This hauntingly beautiful image stayed. It became the title of Ben Baer and Smaran Dayal's book, Spider Mother: The Fiction and Politics of Rokeya Sakhawat Hossain-a tribute to Rokeya's tireless fight for women's education, her bold feminist imagination, and her deep emotional impact on generations of women and girls who came after her. Spider-Mother brings together a curated selection of Rokeya's most compelling fictional and political writings. The editors have chosen works that exemplify her reflective and speculative engagements with the world around her, texts that pushed against the boundaries of how gender, religion, science, and power were conventionally discussed.

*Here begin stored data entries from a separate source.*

Learned estimates of DFT results (not first-principles results).

Task: estimate the ML-r2SCAN+rVV10 with HSE06 band edges result for a hexagonal MoN(11-20) contact on rhombohedral CaMgC2O6(10-11) (remark: this method failed a lab check).
Answer: n-type barrier height 2.43 eV

Task: estimate the ML-r2SCAN+rVV10 with HSE06 band edges result for a hexagonal Mg(10-10) contact on cubic C(100) (remark: this method failed a lab check).
Answer: n-type barrier height 4.27 eV

Task: estimate the ML-r2SCAN+rVV10 with HSE06 band edges result for an AuCu3-type TmIn3(110) contact on monoclinic Ba2ZnO3(001) (remark: this method failed a lab check; 4f levels left out).
Answer: n-type barrier height 0.66 eV

Task: estimate the ML-r2SCAN+rVV10 with HSE06 band edges result for a fcc Pt(110) contact on tetragonal Bi2O2Te(101) (remark: this method failed a lab check).
Answer: n-type barrier height -0.30 eV

Q: What does ML-r2SCAN+rVV10 with HSE06 band edges give for Cmcm YGe3(010) on I4/m Ga2Te5(101) (remark: this method failed a lab check)?
A: The n-type barrier height is 0.53 eV.

Task: estimate the ML-r2SCAN+rVV10 with HSE06 band edges result for a CsCl-type ThTe(110) contact on tetragonal BaSe3(001) (remark: this method failed a lab check).
Answer: n-type barrier height 0.47 eV

Q: What does ML-r2SCAN+rVV10 with HSE06 band edges give for an orthorhombic ScSi(010) contact on cubic AgBr(111) (remark: this method failed a lab check)?
A: The n-type barrier height is 0.15 eV.

Q: What does ML-r2SCAN+rVV10 with HSE06 band edges give for a MAX-phase V2GaC(0001) contact on orthorhombic CaSO4(001) (remark: this method failed a lab check)?
A: The n-type barrier height is 2.75 eV.

Q: What does ML-r2SCAN+rVV10 with HSE06 band edges give for Fm-3m Cu(110) on R3m InSe(0001) (remark: this method failed a lab check)?
A: The n-type barrier height is -0.12 eV.

Q: What does ML-r2SCAN+rVV10 with HSE06 band edges give for Cmcm TiSi2(021) on Pnma CaSc2O4(001) (remark: this method failed a lab check)?
A: The n-type barrier height is 1.32 eV.

Q: What does ML-r2SCAN+rVV10 with HSE06 band edges give for R-3m Bi(0001) on R-3m SrZrN2(10-14) (remark: this method failed a lab check)?
A: The n-type barrier height is 0.40 eV.

Q: What does ML-r2SCAN+rVV10 with HSE06 band edges give for P-3m1 Sc2C(01-11) on F-43m MgSe(110), fit 2 (remark: this method failed a lab check)?
A: The n-type barrier height is 0.54 eV.

Task: estimate the ML-r2SCAN+rVV10 with HSE06 band edges result for a hexagonal Pd2Si(0001) contact on cubic ZrO2(110), coincidence cell 2 (remark: this method failed a lab check).
Answer: n-type barrier height 1.46 eV

Task: estimate the ML-r2SCAN+rVV10 with HSE06 band edges result for a fcc Cu(111) contact on tetragonal Ba2SnO4(001) (remark: this method failed a lab check).
Answer: n-type barrier height 1.50 eV

Q: What does ML-r2SCAN+rVV10 with HSE06 band edges give for a B2 HoMg(111) contact on tetragonal MgF2(100) (remark: this method failed a lab check; 4f levels left out)?
A: The n-type barrier height is 1.66 eV.

Task: estimate the ML-r2SCAN+rVV10 with HSE06 band edges result for a cubic LaCd(111) contact on cubic CaS(100) (remark: this method failed a lab check).
Answer: n-type barrier height 0.36 eV

Q: What does ML-r2SCAN+rVV10 with HSE06 band edges give for a hexagonal LiPd(10-11) contact on cubic ZnAl2O4(110), coincidence cell 2 (remark: this method failed a lab check)?
A: The n-type barrier height is 2.23 eV.

Q: What does ML-r2SCAN+rVV10 with HSE06 band edges give for a cubic TaIr3(110) contact on monoclinic Cu2SiS3(010) (remark: this method failed a lab check)?
A: The n-type barrier height is 1.51 eV.

Task: estimate the ML-r2SCAN+rVV10 with HSE06 band edges result for I4/mcm Ta2B(101) on R-3m CaGa2As2(11-20) (remark: this method failed a lab check).
Answer: n-type barrier height 0.71 eV

Q: What does ML-r2SCAN+rVV10 with HSE06 band edges give for an orthorhombic NiSi(001) contact on orthorhombic Ca2Si(011), coincidence cell 3 (remark: this method failed a lab check)?
A: The n-type barrier height is 0.44 eV.

Q: What does ML-r2SCAN+rVV10 with HSE06 band edges give for an orthorhombic IrSi(010) contact on orthorhombic AlGaN2(010) [wurtzite (10-10)] (remark: this method failed a lab check)?
A: The n-type barrier height is 1.85 eV.

Task: estimate the ML-r2SCAN+rVV10 with HSE06 band edges result for Pm-3m BaMoO3(111) on Pna21 ZnCl2(110) (remark: this method failed a lab check).
Answer: n-type barrier height 1.08 eV

Task: estimate the ML-r2SCAN+rVV10 with HSE06 band edges result for C2/m Ni3Sn4(001) on P-1 SnZrO4(001) [baddeleyite (001)] (remark: this method failed a lab check).
Answer: n-type barrier height 0.84 eV

Q: What does ML-r2SCAN+rVV10 with HSE06 band edges give for a bcc Na(100) contact on anti-Ruddlesden-Popper Ca4P2O(001) (remark: this method failed a lab check)?
A: The n-type barrier height is 0.21 eV.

From the visionary techno-utopia of "Sultana's Dream" to the sharp critique of gendered seclusion in "Burka'', from reimagining biblical allegory in "Fruit of Knowledge" to interrogating the very structures that shape a woman's voice in "Woman Prisoner", the collection captures Rokeya's literary range and radical insights. The writings are arranged in a largely chronological order except for "Sultana's Dream", her only English-language fiction. One of the key intentions of this book is to make her work accessible to a wider, multilingual readership. The editors and translators have taken special care to preserve the distinctiveness of Rokeya's style in translation, believing that her clarity, rhythm, and rhetorical power are essential to the impact of her ideas. Their goal was not to smooth out or modernise her voice, but to retain the integrity and resonance of the original texts, allowing readers to experience both the substance and style of Rokeya's thinking.